Columnists 16 April 2007, Monday 0 0 0 0
İHSAN DAĞI
i.dagi@todayszaman.com

President Sezer, Kemalism and the ‘global system’

Is Turkey an anti-systemic country? If the spirit of the speech that President Ahmet Necdet Sezer delivered at the War Academies last week had prevailed in Ankara then Turkey would have become a country challenging the basic principles and institutions of the global system.
“Destruction of nations by dividing them up or taking them under control by dividing them is viewed as necessary for the success of the ‘global system’… The ‘global system’ seeks to take over natural resources and the means of production through privatization… The fact that Turkey has not come under the hegemony of the ‘global system’ disturbs the countries of the system.” These are not the words of Hugo Chavez or Kim Jong-il, but of Sezer, the president of the Turkish Republic. What is the “global system” and where does he get these ideas from?

“Globalization is a new crusade against the poor and oppressed nations of the world” said Professor Alpaslan Işıklı, speaking to the crowd at Tandoğan Square on Saturday. Who is Professor Işıklı? A member of the Higher Education Council (YÖK) appointed by President Sezer!

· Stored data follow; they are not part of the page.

According to HSE06, Sc$_{2}$HfZr$_{2}$Co$_{2}$ (space group P1, triclinic) (ε_[100] = -1%, uniaxial) has a calculated band gap of 0.00 eV.
According to HISS, Nb3Pd (space group Pm-3n) has a lowest optical phonon at the zone centre (negative if imaginary) of 31.54 cm⁻¹.
According to PBEsol, TiPtGe (space group P2$_{1}$/m, monoclinic) (at the lattice parameters of VPtGe) has a density of states within about 0.2 eV of the Fermi level of 0.593 states/eV per atom, a shear modulus (Hill average) of 77.69 GPa, a Young's modulus (Hill average) of 209.6 GPa, a Poisson's ratio (Hill average) of 0.349, a longitudinal speed of sound in a polycrystal of 5.225 km/s and a transverse speed of sound in a polycrystal of 2.517 km/s.
At the HSE06 level, Fe$_{3}$Co$_{3}$Ni (space group I4mm, tetragonal) (biaxially strained by -2.4% in the (110) plane) shows a density of states within about 0.2 eV of the Fermi level of 0.442 states/eV per atom, a spin polarisation near the Fermi level of -60.32 % and a largest spin moment on one atom of 3.195 μB.
According to MACE-MPA-0 (machine-learned potential), brannerite UTi$_{2}$O$_{6}$ has a volume of 12.8 Å³/atom. As measured, UTi2O6 (C2/m) has a volume of 12.45 Å³/atom (diffraction).
At the LDA level, SnGePb$_{10}$ (space group P3m1, trigonal) shows a density of states within about 0.4 eV of the Fermi level of 0.292 states/eV per atom.
At the HSE06 level, K$_{2}$NaGeOF$_{5}$ (space group I4mm, tetragonal) ((110) plane strained biaxially by +2.25%, remaining dimensions unchanged) shows a mean electron effective mass of 0.54 m_e.
At the PBEsol level, Sr2Pd4ZnPb3 (space group P-4m2) shows a calculated band gap of 0.00 eV.
At the PBEsol level, MgY$_{2}$Zn$_{2}$Cd$_{2}$ (space group P$\bar{1}$, triclinic) (P$\bar{1}$ ordered phase, 29% dissimilar pairs) shows a volume of 21.4 Å³/atom.
At the PET-OMat-S (machine-learned potential) level, Mn$_{2}$Ni$_{3}$Ge (space group P6$_{3}$/mmc, hexagonal) shows a lowest optical phonon at the zone centre (negative if imaginary) of 59.63 cm⁻¹.
At the r2SCAN+rVV10 level, rhombohedral graphite (carbon) shows a lattice constant a of 2.457 Å, a lattice constant c of 10.03 Å, a density of 2.283 g/cm³, a mean distance to the nearest neighbour of 1.419 Å, a shortest distance from C to its first shell of neighbours of 1.419 Å and a longest distance from C to its first shell of neighbours of 1.419 Å. In the lab, it shows a = 2.461, c = 10.061 Å (graphite β, rhombohedral, hexagonal axes). In the lab, C (graphite, P63/mmc) shows a density of 2.2 g/cm³ (single crystal).
According to HSE06, LaIrCoO$_{6}$ (space group P312, trigonal) (under an applied pressure of 4 GPa) has a net magnetic moment of 0.33 μB/atom.
At the TASK level, Pb2HgSeTe2 (space group Imm2) shows a density of states within about 0.2 eV of the Fermi level of 0.239 states/eV per atom.
At the LAK level, CrRhNi2 (space group F222) (+2.4% biaxial strain in the (001) plane) shows a net magnetic moment of 0.33 μB/atom.
At the PBEsol level, Cd$_{4}$SSe$_{2}$Te (space group Pmm2, orthorhombic) (under an applied pressure of 2 GPa) shows a mean electron effective mass of 0.06 m_e.
According to PBEsol, Ag$_{3}$Au$_{3}$O$_{4}$ (space group R$\bar{3}$m, rhombohedral) has a volume of 16.0 Å³/atom.
At the HSE06 level, BaSrFe$_{2}$O$_{6}$ (space group P4/mmm, tetragonal) (all spins aligned parallel) shows a largest spin moment on one atom of 3.701 μB.
According to r2SCAN+D3(BJ), NaCl-type zinc(II) sulfide (biaxially strained by -0.8% in the (001) plane) has an energy relative to the unstrained cell of 1.316 meV/atom and a mean in-plane stress, positive in tension of -1.432 GPa.
At the HSE06 level, CsRbCu$_{2}$H$_{4}$ (space group F$\bar{4}$3m, cubic) shows a mean electron effective mass of 0.27 m_e.
According to PBEsol, VMnCoPt (space group Pmmm) (remark: doubtful) has a net magnetic moment of 0.32 μB/atom.
At the r2SCAN+D3(BJ) level, C$_{20}$H$_{10}$N$_{2}$ (space group P$\bar{1}$, triclinic) shows a volume of 9.9 Å³/atom. When it is measured, the volume is 10.24 Å³/atom (100 K, diffraction).
According to RPA@PBEsol, NbRuIr2 (space group P4/mmm) (remark: doubtful: it includes the strain energy of another functional's geometry) has a formation energy of -0.52 eV/atom.
According to AM05+U, Cu$_{2}$NiSnO$_{4}$ (space group P2/m, monoclinic) (++−− spin pattern) has a calculated band gap of 1.01 eV.
According to HSEsol, Ag$_{2}$MgGeSe$_{3}$Te (space group Cm, monoclinic) has a calculated band gap of 0.84 eV.
At the PET-OMat-S (machine-learned potential) level, Mg$_{4}$ZrTaFe$_{2}$Rh$_{8}$ (space group I4/mmm, tetragonal) (remark: without LO-TO splitting) shows a highest zone-center phonon frequency of 346 cm-1.
At the PBEsol level, B2 rhodium aluminide (space group Pm$\bar{3}$m, cubic) (biaxially strained by +2% in the (110) plane) shows a volume of 13.6 Å³/atom.
At the PBEsol level, PtPd$_{2}$Al (space group P4/mmm, tetragonal) shows a bulk modulus of 212 GPa.
According to r²SCAN, MoRuCo (space group P63/mmc) (+2.25% uniaxial strain along [1-100]) has a lattice constant a of 4.216 Å, a lattice constant c of 5.208 Å, a density of 10.77 g/cm³, a mean distance to the nearest neighbour of 2.469 Å, a shortest distance from Ru to its first shell of neighbours of 2.604 Å and a longest distance from Ru to its first shell of neighbours of 2.784 Å.
At the HSE06+D3(BJ) level, ZrTaSe$_{2}$Te$_{2}$ (space group P$\bar{3}$m1, trigonal) (under an applied pressure of 1 GPa) shows a density of states within about 0.2 eV of the Fermi level of 0.372 states/eV per atom.
According to PET-OMat-S (machine-learned potential), RuPtCu2Al2 (space group Fmm2) (remark: without LO-TO splitting) has a highest zone-center phonon frequency of 372 cm-1.
According to PBEsol, Ca4PdO6 (space group R-3c) has a lattice constant a of 9.235 Å, a lattice constant c of 11.15 Å, a density of 4.390 g/cm³ and a mean distance to the nearest neighbour of 2.148 Å.
At the r²SCAN level, ScKS2O8 (space group C2/m) shows a median energy of the optical transitions of 12.41 eV.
Computed values

orthorhombic Pb3SnSe3Te [Amm2, No. 38] was studied in LDA, where its atomic volume equals 28.1 Å^3/atom.
baddeleyite titania (+3% axial strain in the [010] direction) was studied in PBEsol, where its direction-averaged hole mass mh (harmonic mean) equals 1.002 mₑ, its energy relative to the unstrained structure equals 7.828 meV per atom and its uniaxial tensile stress (negative in compression) equals 8.987 GPa. Experiment gives unstrained TiO2 (anatase, I41/amd) a hole mass of 0.8 m_e (298 K).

Computed values

- HgBeS2 [R3m, rhombohedral]: MACE-MPA-0 (machine-learned potential) (remark: without LO-TO splitting) maximum zone-center phonon frequency (no LO-TO splitting) 558 cm-1
- TiSiC2 [P3m1]: PBE (remark: without LO-TO splitting) maximum zone-center phonon frequency (no LO-TO splitting) 816 cm-1
- InCuCo [P63/mmc, hexagonal]: MACE-MPA-0 (machine-learned potential) (remark: without LO-TO splitting) maximum zone-center phonon frequency (no LO-TO splitting) 218 cm-1
- NiFe [Pm-3m, cubic]: MACE-MPA-0 (machine-learned potential) (remark: without LO-TO splitting) maximum zone-center phonon frequency (no LO-TO splitting) 199 cm-1
- AlGa5As5P [P3m1, trigonal]: GFN1-xTB (tight binding) (remark: without LO-TO splitting) maximum zone-center phonon frequency (no LO-TO splitting) 331 cm-1
- B2 PtAl [Pm-3m], +1.5% biaxial strain in the (001) plane, other dimensions held: PBE (remark: without LO-TO splitting) maximum zone-center phonon frequency (no LO-TO splitting) 190 cm-1
- CoAsO3 [R3c, rhombohedral]: MACE-MPA-0 (machine-learned potential) (remark: doubtful: it relaxed to a cell whose proportions differ from the given one's by over 8%; without LO-TO splitting) maximum zone-center phonon frequency (no LO-TO splitting) 619 cm-1
- BaSc2ZrO6 [I-42m]: rigid-ion Morse (force field) (remark: without LO-TO splitting) maximum zone-center phonon frequency (no LO-TO splitting) 842 cm-1
- Mg2SSe [P4/mmm], +1.5% uniaxial strain along [110], other dimensions held: PBE (remark: without LO-TO splitting) maximum zone-center phonon frequency (no LO-TO splitting) 268 cm-1
- AgInAu4 [R3, rhombohedral]: PET-OMAD-S (machine-learned potential) (remark: without LO-TO splitting) maximum zone-center phonon frequency (no LO-TO splitting) 152 cm-1
- GaBAsSb [Pmm2, orthorhombic]: LDA (remark: without LO-TO splitting) maximum zone-center phonon frequency (no LO-TO splitting) 572 cm-1
- WMg [Cmmm, orthorhombic]: LDA (remark: without LO-TO splitting) maximum zone-center phonon frequency (no LO-TO splitting) 296 cm-1
- YbTe [Fm-3m, cubic]: PBE (remark: doubtful; without LO-TO splitting) maximum zone-center phonon frequency (no LO-TO splitting) 102 cm-1; vs observed: zone-centre TO phonon 98 cm⁻¹ (IR)
- ordered GeS0.5Se0.5 [R-3m, rhombohedral]: PET-OMAD-S (machine-learned potential) (remark: without LO-TO splitting) maximum zone-center phonon frequency (no LO-TO splitting) 187 cm-1
- xenotime YPO4 [I41/amd]: PBEsol (remark: without LO-TO splitting) maximum zone-center phonon frequency (no LO-TO splitting) 1031 cm-1; vs observed: highest zone-centre phonon 1056 cm⁻¹ (295 K, micro-Raman)
- HfO2 [Pca21, orthorhombic], uniaxial strain ε = +1.6% along [010]: PBEsol (remark: without LO-TO splitting) maximum zone-center phonon frequency (no LO-TO splitting) 722 cm-1; vs observed: unstrained HfO2 (P21/c): highest zone-centre phonon 773 cm⁻¹ (Raman scattering)
- InCu2N [Cmcm, orthorhombic]: PET-MAD-S 1.6 (machine-learned potential) (remark: without LO-TO splitting) maximum zone-center phonon frequency (no LO-TO splitting) 776 cm-1
- wurtzite LiCl: PBE (remark: without LO-TO splitting) maximum zone-center phonon frequency (no LO-TO splitting) 365 cm-1; vs observed: LiCl (Fm-3m): highest zone-centre phonon 201 cm⁻¹ (film, far-infrared transmission)
- IrCeKO4 [I4mm, tetragonal]: SevenNet-l3i5 (machine-learned potential) (remark: without LO-TO splitting) maximum zone-center phonon frequency (no LO-TO splitting) 590 cm-1
- CuCo5 [P-6m2, hexagonal]: SevenNet-0 (machine-learned potential) (remark: without LO-TO splitting) maximum zone-center phonon frequency (no LO-TO splitting) 295 cm-1
- In2NP [P3m1, trigonal]: PBE (remark: without LO-TO splitting) maximum zone-center phonon frequency (no LO-TO splitting) 467 cm-1
- HgKSb [P63mc, hexagonal]: PET-OMAD-S (machine-learned potential) (remark: without LO-TO splitting) maximum zone-center phonon frequency (no LO-TO splitting) 135 cm-1
- AlBaSiH [P3m1, trigonal], -2.4% biaxial (0001) strain at constant perpendicular cell length: PBEsol (remark: without LO-TO splitting) maximum zone-center phonon frequency (no LO-TO splitting) 1253 cm-1
- FeSe, sheet, +2% uniaxial strain along a shortest lattice vector: MACE-MPA-0 (machine-learned potential) (remark: without LO-TO splitting) maximum zone-center phonon frequency (no LO-TO splitting) 277 cm-1
- cubic SnMg2: PBEsol (remark: without LO-TO splitting) maximum zone-center phonon frequency (no LO-TO splitting) 238 cm-1; vs observed: highest zone-centre phonon 221 cm⁻¹ (antifluorite, ceramic, 300 K, Raman spectroscopy)
- Ga5AlN6 [P3m1]: PBE (remark: without LO-TO splitting) maximum zone-center phonon frequency (no LO-TO splitting) 756 cm-1
- NaK3Cs2O2Te [P-4m2, tetragonal]: MACE-MPA-0 (machine-learned potential) (remark: without LO-TO splitting) maximum zone-center phonon frequency (no LO-TO splitting) 434 cm-1
- CdTe [P6422, hexagonal]: MACE-MPA-0 (machine-learned potential) (remark: without LO-TO splitting) maximum zone-center phonon frequency (no LO-TO splitting) 145 cm-1; vs observed: CdTe (F-43m): highest zone-centre phonon 141 cm⁻¹ (Raman scattering)
- CrW2O9 [Cmmm, orthorhombic]: PET-OMAD-S (machine-learned potential) (remark: without LO-TO splitting) maximum zone-center phonon frequency (no LO-TO splitting) 907 cm-1
- Ga2Co3Ni2Fe3 [P4mm, tetragonal]: MACE-MPA-0 (machine-learned potential) (remark: without LO-TO splitting) maximum zone-center phonon frequency (no LO-TO splitting) 245 cm-1
- ordered In0.5Al0.5As0.5P0.5 [Pmm2, orthorhombic]: PBE (remark: without LO-TO splitting) maximum zone-center phonon frequency (no LO-TO splitting) 383 cm-1
- Al2NP [P3m1, trigonal], uniaxial strain ε = +1.2% along [1-100]: PET-OMAD-S (machine-learned potential) (remark: without LO-TO splitting) maximum zone-center phonon frequency (no LO-TO splitting) 642 cm-1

I also found incredible similarities between President Sezer’s and Tuncay Özkan’s speeches. Speaking at the April 14 Tandoğan meeting of the Kemalist/secularist groups, Özkan as usual accused those who favor globalization and EU membership of treason. Who is Özkan? The owner of a TV station, Kanalturk; where speeches full of xenophobia, hatred and incitement are routine. How can the president of Turkey stand close to such a person or such a political movement? Isn’t that frightening? It was reported in the media last December that President Sezer attended Kanalturk’s anniversary cocktail party, where he spent four hours -- a record for Sezer’s social engagement -- and told Özkan that he and his wife, never missed Özkan’s program on Kanalturk, on which provocative speeches are broadcast.

We also know that another Kemalist guru, Ilhan Selcuk, the editor in chief of daily Cumhuriyet and the leading figure behind an attempted coup back in 1971, is a frequent visitor to Sezer at Çankaya. His newspaper has been conducting a campaign to incite “dynamic forces” to move in to restore the Kemalist order.

Another important fact revealed the other week was that President Sezer had donated a significant sum to the Kemalist Thought Association (ADD) headed by Gen. Şener Eruygur, who was the key coup plotter according to Adm. Özden Örnek’s dairy. And those donations did not come from Sezer personally, but from the budget of the presidency.

Looking at the speeches of the Kemalists in the state bureaucracy, in politics and in the media, it seems that contemporary Kemalists are anti-systemic, anti-Western, anti-American and anti-political modernity. And this is a risk not only for peace and democracy in Turkey but in the region and in international system as well. It is crystal clear that Kemalism has turned into a reactionary ideology that puts Turkey at risk of being excluded from the international system.

The Kemalist state elite cannot help but invent enemies. As displayed in Sezer’s speech, they do not confine this habit to the domestic environment. For them the US, supposedly a strategic ally, is plotting against Turkey, not only by supporting secession of the Kurds in Turkey, just as they did in Iraq, but also by encouraging “moderate Islam” (read Justice and Development Party -- AK Party) to change the regime. They try to do that “under the banner of democratization” according to Sezer. So the simple inference from this is that Turkey should break with the US as an ally, put up resistance to it and stop the process of democratization, which is a threat to the regime.

These reflect the basic characteristics of contemporary Kemalism: the fear of the West and the fear of democracy.

“The political regime in Turkey has never faced dangers to that extent since the establishment of the republic… Internal and external forces are cooperating in that respect to achieve the same goal,” says Sezer. It is neither democracy nor secularism that is in danger in Turkey, but the authoritarian elements within the state and their anachronistic notion of Kemalism.

By the way -- does Sezer think that he is the president of North Korea or of the Turkish Republic?